Last week, the Biden administration unveiled a modified immigration enforcement plan. Frontline Immigration and Customs Enforcement agents who hunt for undocumented immigrants in the interior — and by extension, also Border Patrol agents who patrol a frontera have been told to stand down by their boss, Department of Homeland Security Secretary Alejandro Mayorkas.
More precisely, U.S. immigration agents have been encouraged to not aggressively pursue, detain and arrest those undocumented immigrants who do not pose a danger. Instead — in Mayorkas’ words — agents “focus on individuals who pose a threat to national security, public safety and border security.”
Agents are also supposed to take note of how long someone has lived in the United States and concentrate on removing those who entered in the last year.
To some Americans, this policy will seem like a commonsense allocation of resources. To others, it will come across as anarchy and open borders.
It’s tough to argue that the borders are open when the
Biden deportation-industrial complex just removed more than 7,000 Haitians in less than three weeks. The border doesn’t get any more closed than that.
The resources argument is stronger. America can’t deport her way out of the immigration predicament. It’s our nation’s prerogative to remove individuals who are in the country illegally. But, as a practical matter, not everyone can be apprehended, processed and removed. Besides, many of those who are removed are likely to return, especially if their families remain on this side of the border.
Yet I worry that the new policy is just a distraction away from the human rights catastrophe with the Haitians. In the end, not much will change.
Because rank-and-file border patrol agents won’t let it change. The underlings are union-protected civil servants who often aren’t keen on following orders, and who needn’t worry about being fired if they don’t.
Law enforcement officers enforce the law. That’s what they do, and it’s all they do. Having imagination is not a job requirement.
The first person to get me to see the limits of immigration enforcement was, ironically, someone tasked with enforcing immigration laws. Having spent time in the Peace Corps between college and law school, he had a great imagination.

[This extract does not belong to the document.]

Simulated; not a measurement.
{"material": "amorphous SiO₂/largely crystalline HfO₂ with an oxide layer of 75% Sn and 25% Sr", "family": "dipole layers between amorphous silica and largely crystalline hafnia", "design": {"dopant": "Sr", "codopant": "Sn", "share": 75}, "added_cations_1e14_per_cm2": {"Sn": 5.44, "Sr": 1.81}, "method": "Learned potentials made this structure. NEP89 quenched the two films, and PET-MAD relaxed them, and then, with every mass set to 25 u, melted the middle of the stack at 5000 K, held it at 3200 K for 4.5 ps, cooled it to 1400 K in 9 ps and then to 100 K, and relaxed it. r²SCAN at 500 eV (PAW, Γ point, dipole correction) then relaxed it for up to 12 steps, towards 0.12 eV/Å. Atoms tagged 0 stayed where the potentials put them, and those tagged 2 moved as one body. The undoped stacks' and crystalline oxides' values were calculated beforehand in the DFT code, with the same PAW files. A threshold shift is the vacuum step of a blank, which is the same stack with a layer of HfO₂, less this stack's.", "check_against_measurements": "This method missed its check: for six elements, differences between mean shifts were 0.32 V off, where 0.25 was allowed and predicting no change gives 0.44. That supports a large change's direction, and not its size. The other quantities are unchecked. No measured shift was compared for Sn. Measured with Sr alone, in other stacks: the most negative of five caps of unknown dose (Kirsch et al., Applied Physics Letters, 2008), whose shifts were 0.25 to 0.6 V in size (Sivasubramani et al., VLSI Symposium 2007).", "limits": "There is no silicon channel, gate metal or fixed charge, and the layer was put at the interface by hand. The potentials have no explicit long-range electrostatics. PET-MAD's energies favour large dipoles more than r²SCAN's do, so it probably exaggerates differences between layers. The slab's free faces can set its gap. The melt's height is fixed by an assumed volume for each oxide, which the added thickness mostly repeats.", "note": "This is one small glass. Its step scatters from glass to glass by 0.6 to 1.2 V, depending on the layer, so only the mean of many is a prediction. A state's shares are as the DFT code divides it among the atoms, and another division would give other shares.", "zero_of_the_shifts": "The blank only adds HfO₂ to HfO₂, which should shift nothing, yet its vacuum step lies 0.26 ± 0.05 V from that of the stack with no layer, for an unknown cause. So the zero of these shifts is unsure by about that much, and those from the blank were mostly more negative than the measured ones.", "threshold_shift_of_all_cells_V": {"mean": -0.288, "standard_error": 0.073, "cells": 123, "mean_from_the_stack_with_no_layer": -0.022}, "r2SCAN": {"vacuum_step_hafnia_less_silica_eV": -1.064, "slab_gap_eV": 3.006, "highest_filled_state_shares": {"O": 0.92, "Si": 0.04, "Hf": 0.0, "Sn": 0.0, "Sr": 0.03}, "lowest_empty_state_shares": {"O": 0.61, "Si": 0.05, "Hf": 0.04, "Sn": 0.3, "Sr": 0.01}, "threshold_shift_V": 0.33, "largest_force_left_eV_per_angstrom": 0.072, "dopants": {"Sn": {"effective_coordination_number": 5.06, "oxygen_bond_angstrom": 2.029, "share_of_its_oxygens_on_Si": 0.48, "share_of_its_oxygens_on_Hf": 0.52}, "Sr": {"effective_coordination_number": 6.38, "oxygen_bond_angstrom": 2.478, "share_of_its_oxygens_on_Si": 0.13, "share_of_its_oxygens_on_Hf": 0.8}}, "Si_O_Si_bridges": 41, "oxygens_on_one_Si": 14, "O_O_bonds": 0}, "structure_from_the_learned_potentials": {"cell_angstrom": [10.5, 10.5, 29.0], "elements": "O O Si O O O O O O O Si O O O Si Si O O Si Si O O Si Si O O Si O Si Si O Si Si Si Si Si O Si Si O Si O Si O O O O O Si O O O O O O Si O O O O O O O Si O O Si O O O O O O Hf Hf Hf O O O Hf O O O O O Hf O O O Hf Hf Hf O O O Hf O O O O O Hf O O O O O O O Hf O O O O Hf O Hf O O Hf Hf O O O Hf O O O O O Hf O Hf Hf Hf Hf O Hf O O O Hf O Hf O Sn O Sn O O Sr Sr O O O O O O Sn Sn Sn O O O O Sn", "tags": "1010001011010010111101101000001110001111111110101111000010000010000101112211222121112211111212222121121221212212111112122111222222211112111222211111111111111111111111", "positions_angstrom": [[8.745, 9.031, 9.944], [10.096, 2.97, 6.039], [1.239, 6.122, 11.365], [10.276, 7.886, 8.162], [8.275, 9.634, 7.518], [0.673, 5.413, 7.28], [0.345, 5.07, 12.15], [6.567, 9.819, 5.374], [2.889, 3.737, 10.548], [9.647, 9.452, 14.288], [7.968, 6.648, 6.388], [7.7, 0.792, 13.702], [10.433, 0.871, 7.583], [6.603, 4.826, 8.38], [7.01, 6.674, 12.058], [10.237, 1.318, 6.028], [5.822, 1.911, 12.34], [4.444, 0.384, 15.675], [9.221, 0.266, 13.43], [3.848, 4.613, 11.534], [8.426, 7.992, 5.532], [3.686, 1.308, 10.809], [6.948, 2.223, 13.458], [3.906, 7.888, 7.938], [2.873, 5.971, 11.669], [9.047, 0.356, 5.404], [1.273, 0.52, 8.414], [5.052, 3.951, 6.558], [8.095, 9.594, 5.906], [8.754, 8.41, 8.47], [5.251, 4.686, 10.713], [4.662, 8.61, 11.034], [3.201, 2.373, 9.74], [2.573, 0.771, 5.874], [4.541, 2.48, 7.009], [5.128, 10.182, 6.039], [3.304, 8.616, 11.903], [3.19, 0.286, 14.771], [9.59, 10.397, 10.274], [5.347, 10.025, 11.463], [6.726, 4.694, 9.991], [7.533, 5.9, 10.708], [4.612, 0.861, 12.035], [3.999, 4.067, 13.028], [1.781, 0.794, 15.651], [2.347, 10.496, 7.31], [0.627, 7.648, 15.192], [4.578, 6.407, 7.789], [9.094, 2.792, 9.775], [1.05, 6.346, 9.784], [6.608, 5.668, 13.258], [8.863, 1.181, 9.601], [7.896, 7.128, 7.957], [5.435, 1.147, 6.721], [3.135, 2.264, 6.213], [9.962, 4.317, 7.001], [9.558, 10.483, 11.878], [4.354, 2.448, 8.615], [2.32, 7.533, 7.699], [6.473, 6.124, 6.03], [8.878, 5.3, 6.278], [1.109, 0.936, 5.193], [4.235, 8.43, 9.458], [0.96, 6.769, 8.174], [9.624, 3.639, 8.448], [4.681, 8.892, 6.924], [5.628, 5.337, 7.181], [1.848, 1.897, 9.028], [3.78, 10.468, 5.115], [0.898, 7.454, 12.399], [10.189, 1.481, 13.905], [0.63, 10.198, 9.679], [5.796, 5.692, 21.875], [7.051, 2.19, 23.456], [8.709, 4.138, 18.347], [5.756, 2.224, 19.787], [8.519, 5.694, 22.061], [5.797, 2.191, 21.874], [5.759, 0.441, 23.831], [3.457, 7.446, 18.595], [5.757, 7.447, 23.83], [10.126, 8.915, 18.066], [4.622, 2.51, 18.212], [4.654, 4.044, 20.259], [0.504, 3.943, 23.822], [9.635, 7.443, 22.349], [2.15, 5.853, 18.15], [9.92, 7.421, 20.236], [4.641, 5.755, 18.28], [0.148, 2.246, 16.083], [8.62, 7.409, 18.689], [7.053, 9.189, 23.456], [9.785, 0.215, 20.148], [3.271, 2.193, 22.07], [5.799, 9.188, 21.873], [9.633, 3.942, 22.348], [0.505, 0.442, 23.823], [7.146, 7.468, 20.068], [8.521, 9.192, 22.062], [1.347, 2.87, 17.598], [10.012, 5.773, 18.18], [4.383, 7.445, 22.36], [7.128, 3.745, 19.552], [8.2, 7.441, 23.879], [2.945, 3.943, 23.882], [4.803, 8.905, 18.224], [5.757, 3.945, 23.831], [1.72, 0.555, 19.48], [8.198, 3.943, 23.875], [1.796, 9.191, 23.456], [7.598, 9.088, 18.168], [0.503, 7.442, 23.823], [4.74, 0.408, 20.245], [9.9, 4.044, 20.129], [6.02, 5.668, 19.742], [7.042, 0.73, 19.241], [0.707, 2.297, 19.622], [0.547, 5.687, 21.866], [6.108, 5.408, 15.866], [1.797, 5.69, 23.455], [7.052, 5.693, 23.456], [1.956, 3.902, 19.839], [1.968, 7.554, 20.009], [9.507, 2.168, 18.367], [9.634, 0.443, 22.35], [3.269, 9.195, 22.07], [2.944, 0.443, 23.885], [3.269, 5.694, 22.069], [0.544, 2.19, 21.868], [8.2, 0.441, 23.878], [4.385, 0.443, 22.362], [9.833, 0.397, 16.553], [0.802, 9.393, 16.17], [0.852, 9.243, 19.708], [6.041, 9.265, 19.687], [4.385, 3.945, 22.359], [2.097, 8.884, 17.663], [3.384, 4.087, 18.231], [4.639, 7.396, 20.267], [0.546, 9.188, 21.868], [8.517, 2.192, 22.062], [1.798, 2.192, 23.454], [2.943, 7.443, 23.884], [0.852, 5.715, 19.755], [3.357, 4.108, 16.222], [7.646, 4.708, 14.845], [8.214, 3.344, 13.216], [2.677, 7.694, 13.475], [2.476, 9.271, 14.666], [8.872, 3.636, 16.321], [3.576, 0.444, 17.814], [1.1, 5.469, 16.002], [3.529, 0.754, 13.251], [8.192, 7.698, 12.5], [6.253, 3.084, 14.653], [0.657, 3.579, 14.63], [7.626, 3.362, 10.196], [7.489, 5.801, 18.216], [8.786, 0.227, 18.344], [9.716, 7.504, 13.708], [4.586, 4.726, 14.814], [10.162, 2.811, 10.991], [5.675, 7.47, 11.554], [3.263, 6.338, 14.707], [9.267, 5.842, 14.679], [10.252, 3.311, 12.882]]}, "structure_after_r2SCAN": {"cell_angstrom": [10.5, 10.5, 29.0], "elements": "O O Si O O O O O O O Si O O O Si Si O O Si Si O O Si Si O O Si O Si Si O Si Si Si Si Si O Si Si O Si O Si O O O O O Si O O O O O O Si O O O O O O O Si O O Si O O O O O O Hf Hf Hf O O O Hf O O O O O Hf O O O Hf Hf Hf O O O Hf O O O O O Hf O O O O O O O Hf O O O O Hf O Hf O O Hf Hf O O O Hf O O O O O Hf O Hf Hf Hf Hf O Hf O O O Hf O Hf O Sn O Sn O O Sr Sr O O O O O O Sn Sn Sn O O O O Sn", "tags": "1010001011010010111101101000001110001111111110101111000010000010000101112211222121112211111212222121121221212212111112122111222222211112111222211111111111111111111111", "positions_angstrom": [[8.734, 9.027, 9.944], [10.096, 2.97, 6.039], [1.301, 6.129, 11.299], [10.276, 7.886, 8.162], [8.275, 9.634, 7.518], [0.673, 5.413, 7.28], [0.358, 5.131, 12.111], [6.567, 9.819, 5.374], [2.913, 3.664, 10.599], [9.837, 9.428, 14.249], [7.968, 6.648, 6.388], [7.926, 0.836, 13.762], [10.433, 0.871, 7.583], [6.603, 4.826, 8.38], [7.064, 6.684, 12.023], [10.237, 1.318, 6.028], [6.089, 1.893, 12.264], [4.835, 0.456, 15.424], [9.414, 0.274, 13.424], [3.901, 4.603, 11.49], [8.426, 7.992, 5.532], [3.895, 1.256, 10.708], [7.165, 2.242, 13.425], [3.906, 7.888, 7.938], [2.921, 5.957, 11.601], [9.047, 0.356, 5.404], [1.273, 0.52, 8.414], [5.052, 3.951, 6.558], [8.095, 9.594, 5.906], [8.754, 8.41, 8.47], [5.278, 4.695, 10.643], [4.738, 8.62, 11.007], [3.24, 2.33, 9.752], [2.573, 0.771, 5.874], [4.541, 2.48, 7.009], [5.128, 10.182, 6.039], [3.358, 8.685, 11.823], [3.52, 0.387, 14.615], [9.602, 10.381, 10.264], [5.513, 9.994, 11.432], [6.767, 4.704, 9.976], [7.568, 5.938, 10.657], [4.846, 0.887, 11.939], [4.145, 4.081, 12.968], [2.148, 0.886, 15.533], [2.347, 10.496, 7.31], [1.069, 7.692, 14.828], [4.578, 6.407, 7.789], [9.124, 2.786, 9.764], [1.079, 6.285, 9.73], [6.716, 5.598, 13.18], [8.863, 1.176, 9.623], [7.896, 7.128, 7.957], [5.435, 1.147, 6.721], [3.135, 2.264, 6.213], [9.962, 4.317, 7.001], [9.63, 10.442, 11.866], [4.354, 2.448, 8.615], [2.32, 7.533, 7.699], [6.473, 6.124, 6.03], [8.878, 5.3, 6.278], [1.109, 0.936, 5.193], [4.307, 8.429, 9.436], [0.96, 6.769, 8.174], [9.624, 3.639, 8.448], [4.681, 8.892, 6.924], [5.628, 5.337, 7.181], [1.868, 1.856, 9.08], [3.78, 10.468, 5.115], [0.972, 7.518, 12.2], [10.463, 1.461, 13.792], [0.627, 10.169, 9.654], [6.287, 5.811, 21.579], [7.542, 2.309, 23.16], [9.167, 4.236, 18.124], [6.203, 2.34, 19.498], [9.01, 5.813, 21.766], [6.288, 2.31, 21.578], [6.25, 0.56, 23.535], [3.92, 7.561, 18.31], [6.248, 7.566, 23.535], [10.564, 8.972, 17.767], [5.055, 2.612, 17.93], [5.127, 4.16, 19.965], [0.995, 4.062, 23.527], [10.126, 7.562, 22.054], [2.601, 5.979, 17.871], [10.401, 7.541, 19.937], [5.093, 5.878, 18.02], [0.538, 2.305, 15.929], [9.072, 7.505, 18.412], [7.544, 9.308, 23.16], [10.237, 0.29, 19.852], [3.762, 2.312, 21.775], [6.29, 9.306, 21.577], [10.124, 4.061, 22.052], [0.996, 0.561, 23.528], [7.624, 7.568, 19.792], [9.012, 9.31, 21.767], [1.788, 3.013, 17.363], [10.471, 5.86, 17.904], [4.874, 7.564, 22.065], [7.589, 3.848, 19.291], [8.691, 7.56, 23.584], [3.436, 4.062, 23.587], [5.255, 9.018, 17.924], [6.248, 4.064, 23.536], [2.171, 0.662, 19.227], [8.689, 4.061, 23.579], [2.287, 9.31, 23.16], [8.045, 9.194, 17.918], [0.994, 7.561, 23.528], [5.206, 0.519, 19.946], [10.376, 4.144, 19.857], [6.486, 5.782, 19.454], [7.492, 0.859, 18.951], [1.2, 2.42, 19.361], [1.038, 5.806, 21.571], [6.443, 5.504, 15.764], [2.288, 5.809, 23.159], [7.543, 5.812, 23.16], [2.434, 4.03, 19.584], [2.451, 7.664, 19.743], [10.004, 2.258, 18.086], [10.125, 0.562, 22.054], [3.76, 9.314, 21.775], [3.435, 0.562, 23.59], [3.76, 5.813, 21.773], [1.034, 2.309, 21.573], [8.691, 0.56, 23.582], [4.876, 0.562, 22.066], [10.205, 0.465, 16.319], [1.169, 9.466, 15.95], [1.314, 9.329, 19.418], [6.486, 9.358, 19.395], [4.876, 4.064, 22.063], [2.512, 8.994, 17.415], [3.848, 4.208, 17.969], [5.127, 7.539, 19.967], [1.037, 9.307, 21.573], [9.008, 2.311, 21.766], [2.289, 2.311, 23.159], [3.434, 7.562, 23.588], [1.327, 5.835, 19.471], [3.743, 4.23, 15.986], [7.942, 4.72, 14.785], [8.452, 3.355, 13.164], [2.738, 7.76, 13.393], [2.805, 9.39, 14.521], [9.211, 3.668, 16.123], [4.018, 0.546, 17.579], [1.532, 5.507, 15.769], [3.722, 0.912, 13.111], [8.247, 7.686, 12.497], [6.481, 3.134, 14.588], [0.975, 3.603, 14.436], [7.682, 3.388, 10.217], [7.952, 5.894, 17.946], [9.212, 0.336, 18.096], [9.884, 7.531, 13.549], [4.967, 4.893, 14.588], [10.281, 2.798, 10.897], [5.693, 7.448, 11.583], [3.646, 6.486, 14.511], [9.481, 5.982, 14.667], [10.465, 3.283, 12.768]]}, "run_times": ["melt and quench of 2 cells with the learned potential PET-MAD, 64 runs (166 atoms): 2,169 to 5,450 s each on 4 vCPUs (AMD EPYC, Intel Xeon).", "r²SCAN relaxation, 127 runs (166 atoms): 110 to 1,096 s each on 16 vCPUs (AMD EPYC, Intel Xeon).", "HSE06 single point, 4 runs (166 atoms): 696 to 1,161 s each on 16 vCPUs (Intel Xeon)."]}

John T. Morton was director of ICE during the first term of the Obama administration, from 2009 to 2013. At the beginning, Obama was racking up 1,000 deportations per day and telling detractors that he could not stop the removals because the president is “not a King.” When Morton attended strategy meetings on immigration at the White House, his voice was reportedly one of the loudest in favor of immigration reform.
Morton’s solution was to issue, in March 2011, a six-page internal memorandum — what became known by reporters and immigration observers as the “Morton memo” — to all ICE field office directors, frontline field agents, and the chief legal counsel.

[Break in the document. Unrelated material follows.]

{"material": "amorphous MgSiO₃ on monolayer WSe₂", "family": "amorphous insulators on monolayer channels", "design": {"channel": "WSe2", "host": "Mg", "guest": "Si", "share": 0.5, "nitrogen": 0}, "what": "one periodic stack of amorphous MgSiO₃ and monolayer WSe₂, with two interfaces", "formula": "Mg29W12H8O91Se24Si29", "method": "A stack is periodic, with one perfect trigonal prismatic sheet of 12 formula units between the two faces of a film of the insulator. The film was melted and quenched alone by the learned potential PET-MAD, with every mass set to 25 u, and four hydrogens on each face, which extra anions balance (two H₂O in an oxide). Restraints kept it within 21 Å, the anions apart, and each hydrogen on an anion near its face. That potential, with D3's dispersion, laid the sheet on the film and set the stack's height. Then r²SCAN+rVV10 relaxed its atoms for up to about eight steps at Γ, and r²SCAN at one other k-point lined up the sheet and the film's middle by the potentials at their atoms. The insulator's edges are medians over 6 cells of the glass alone, which PET-MAD quenched and r²SCAN relaxed. They are from PBE0 with 1/ε∞ of exact exchange, in one snapshot of PET-MAD's zero-point and 300 K vibrations. The sheet is cut from the 2H crystal, as r²SCAN+rVV10 relaxes that. Its edges are the free sheet's in HSE06, each moved as spin–orbit coupling moves r²SCAN's. The code is our DFT code, but for the crystal, the spin–orbit shifts and the glass's ε∞, which are VASP's.", "check_against_measurements": {"summary": "This method failed its check, against 20 barriers for holes by photoemission on MoS₂ and WS₂ of one or more layers. A change of insulator was 1.31 eV off (root mean square), where 0.5 was allowed and predicting no change gives 1.28. The values were 1.0 eV off, and the worst, one each of TiO₂ and ZnO, 2.5 eV. Three changes of channel on silica were 0.95 eV off, against 0.57. Six conduction edges by internal photoemission were from 0.4 eV too low to 1.4 eV too high. These figures are from before hydrogen was tethered to the anions in the melt. The channel's gap, which the barrier for electrons subtracts, is unchecked, as are the density, the permittivity and the bonds.", "properties": {}}, "caveats": ["The barriers rest on the dipoles of the film's faces, which the potential and the assumed amount of hydrogen set, and the standard errors leave that out. The potential feels no long-range field, and nothing keeps a film unpolarised. So a stack's barriers are for the film's middle, between faces whose own can differ by 2 eV. An insulator that is grown on a sheet may meet it quite differently, and its screening of the sheet's gap isn't included.", "A stack has a gap if r²SCAN gives it over 0.3 eV at its one k-point. The others are averaged in, and the mean is unsound if they are the majority.", "By our own rule, a cell is partly crystallised if its cations' strongest Bragg peak is over half a perfect crystal's. Glassy ones have 0.15 to 0.4 of it, and some lie between.", "The hybrid's gaps of these glasses can miss those of real films by about 2 eV either way. Silica's is 9.9 eV against a measured 8.9 (Afanas'ev and Stesmans, 2000).", "The quick quench leaves defects in some films, such as molecules of water, or silicon with under 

"stiff_vibrations_per_cm": [1398, 3115, 3204], "bonded_neighbours_Å": {"C113": "H115 1.09, H116 1.09, Si112 1.83"}, "bader_charges_e": {"C113": -0.84}, "moments_muB": {"cell": 1.0, "C113": 0.73}, "gap_eV": {"r²SCAN+rVV10": 3.04, "HSE06-D3(BJ)": 3.89}, "band_edges_from_the_vacuum_eV": {"r²SCAN+rVV10": {"highest_filled": -6.08, "lowest_empty": -3.04}, "HSE06-D3(BJ)": {"highest_filled": -6.66, "lowest_empty": -2.78}}, "dipole_e_Å": 0.47}, {"state": "the leaving gas", "is": "a molecule of NH₃", "lengths_Å": {"N130–H114": 1.01}, "stiff_vibrations_per_cm": [1668, 1670, 3475, 3592, 3593], "bonded_neighbours_Å": {"H114": "N130 1.01", "N130": "H131 1.01, H132 1.01, H114 1.01"}, "bader_charges_e": {"H114": 0.35, "N130": -1.05}, "homo_lumo_gap_eV": {"r²SCAN+rVV10": 6.23, "HSE06-D3(BJ)": 6.76}}]}, "structures": {"about": "Positions in Å of the reacting groups and the atoms that hold them, with the vacuum along +z. The minima and saddles are r²SCAN+rVV10's.", "the path's start": "Si112 4.33 11.86 15.71; C113 4.12 13.68 15.97; H114 3.81 13.93 16.98; H115 5.08 14.18 15.78; H116 3.39 14.10 15.27; N130 1.43 15.14 17.19; H131 1.80 16.08 17.39; H132 1.23 15.17 16.18", "the saddle": "Si112 4.31 11.97 15.69; C113 4.05 13.79 15.85; H114 3.83 13.92 17.11; H115 4.94 14.38 15.65; H116 3.18 14.23 15.36; N130 3.63 14.30 18.35; H131 4.48 14.85 18.51; H132 2.92 15.02 18.20", "the path's end": "Si112 4.30 11.96 15.69; C113 4.01 13.77 15.81; H114 3.66 13.78 18.36; H115 4.82 14.46 16.07; H116 3.10 14.27 15.49; N130 3.65 13.35 19.28; H131 4.42 13.77 19.79; H132 2.80 13.68 19.74"}, "notes_on_the_results": {"doubts": ["The radical takes a hydrogen bond from a surface OH neither at the path's start nor at its top saddle. Such a bond is worth several tenths of an eV, and whether it forms depends on how the radical was aimed."]}, "run_times": ["search for the lowest product with the learned potential PET-MAD and D3(BJ), 2 runs (132 to 139 atoms): 317 to 748 s each on 16 vCPUs (Intel Xeon).", "first guesses at the step's saddles with the learned potential PET-MAD and D3(BJ) (139 atoms): 473 s on 16 vCPUs (AMD EPYC).", "relaxations with a learned potential, and not DFT (129 atoms): 60 s on one shared H100.", "checks of the proposed structures with the learned potential PET-MAD and D3(BJ) (139 atoms): 62 s on 8 vCPUs (AMD EPYC).", "r²SCAN+rVV10 relaxation in our DFT code, with the learned potential PET-MAD choosing the steps, 11 runs (112 to 129 atoms): 32 to 389 s each on 16 vCPUs (AMD EPYC, Intel Xeon).", "r²SCAN+rVV10 single point in our DFT code, with a search for lower electronic states, 14 runs (112 to 132 atoms): 43 to 181 s each on 16 vCPUs (AMD EPYC, Intel Xeon).", "r²SCAN+rVV10 relaxation of a molecule in our DFT code, with the learned potential PET-MAD choosing the steps, 3 runs (3 to 27 atoms): 19 to 38 s each on 8 vCPUs (AMD EPYC).", "r²SCAN+rVV10 single point of a molecule in our DFT code, with a search for lower electronic states, 3 runs (3 to 27 atoms): 21 to 40 s each on 8 vCPUs (AMD EPYC, Intel Xeon).", "r²SCAN+rVV10 search for saddles and their ends in our DFT code, with the learned potential PET-MAD choosing the steps (132 atoms): 1,160 s on 16 vCPUs (AMD EPYC).", "rev-vdW-DF2 single point of a molecule in our DFT code, with a search for lower electronic states, 2 runs (3 to 4 atoms): 17 to 25 s each on 8 vCPUs (AMD EPYC, Intel Xeon).", "RPBE single point of a molecule in our DFT code, with a search for lower electronic states, 2 runs (3 to 4 atoms): 7 to 17 s each on 8 vCPUs (AMD EPYC).", "HSE06-D3(BJ) single point of a molecule in our DFT code, with a search for lower electronic states, 2 runs (3 to 4 atoms): 19 to 24 s each on 8 vCPUs (AMD EPYC, Intel Xeon).", "ωB97M-V single point of a molecule in our DFT code, with a search for lower electronic states, 2 runs (3 to 4 atoms): 35 to 43 s each on 8 vCPUs (AMD EPYC).", "rev-vdW-DF2 single point in our DFT code, with a search for lower electronic states (129 atoms): 66 s on 16 vCPUs (AMD EPYC).", "RPBE single point in our DFT code, with a search for lower electronic states (129 atoms): 40 s on 16 vCPUs (AMD EPYC).", "HSE06-D3(BJ) single point in our DFT code, with a search for lower electronic states (129 atoms): 14 s on one H200.", "ωB97M-V single point in our DFT code, with a search for lower electronic states (129 atoms): 25 s on one H200.", "rev-vdW-DF2 single points on 4 structures in our DFT code, with a search for lower electronic states (132 atoms): 225 s on 16 vCPUs (AMD EPYC).", "RPBE single points on 4 structures in our DFT code, with a search for lower electronic states (132 atoms): 160 s on 16 vCPUs (AMD EPYC).", "HSE06-D3(BJ) single points on 4 structures in our DFT code, with a search for lower electronic states (132 atoms): 54 s on one H200.", "ωB97M-V single points on 4 structures in our DFT code, with a search for lower electronic states (132 atoms): 97 s on one H200.", "r²SCAN+rVV10 force constants by finite differences in our DFT code, 5 runs (128 to 132 atoms): 383 to 3,064 s each on 16 vCPUs (AMD EPYC, Intel Xeon).", "r²SCAN+rVV10 force constants by finite differences in our DFT code, 2 runs (3 to 4 atoms): 57 to 85 s each on 8 vCPUs (AMD EPYC).", "single points of a molecule or a capped cluster in HSE06-D3(BJ), ωB97M-V, r²SCAN+rVV10, in a triple-zeta basis, in our DFT code, 7 runs (3 to 11 atoms): 6 to 21 s each on 8 vCPUs (AMD EPYC, Intel Xeon).", "CCSD(T) of a molecule or a capped cluster in a triple-zeta basis, with MP2 in a quadruple-zeta one, in our DFT code, 7 runs (3 to 11 atoms): 6 to 92 s each on 8 vCPUs (AMD EPYC, Intel Xeon)."]}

In the document, Morton advised that the bureaucrats “may” exercise discretion and show leniency toward some illegal immigrants by weighing certain factors, including the length of time the person had lived in the United States and whether he or she had a criminal record.
Sound familiar? The Mayorkas memo is the Morton memo, Part II.
However well-intentioned, Morton’s policy directive was largely ignored by ICE personnel. It was a big waste of time. I’m afraid that — perhaps one day soon — we’ll conclude the same about its successor.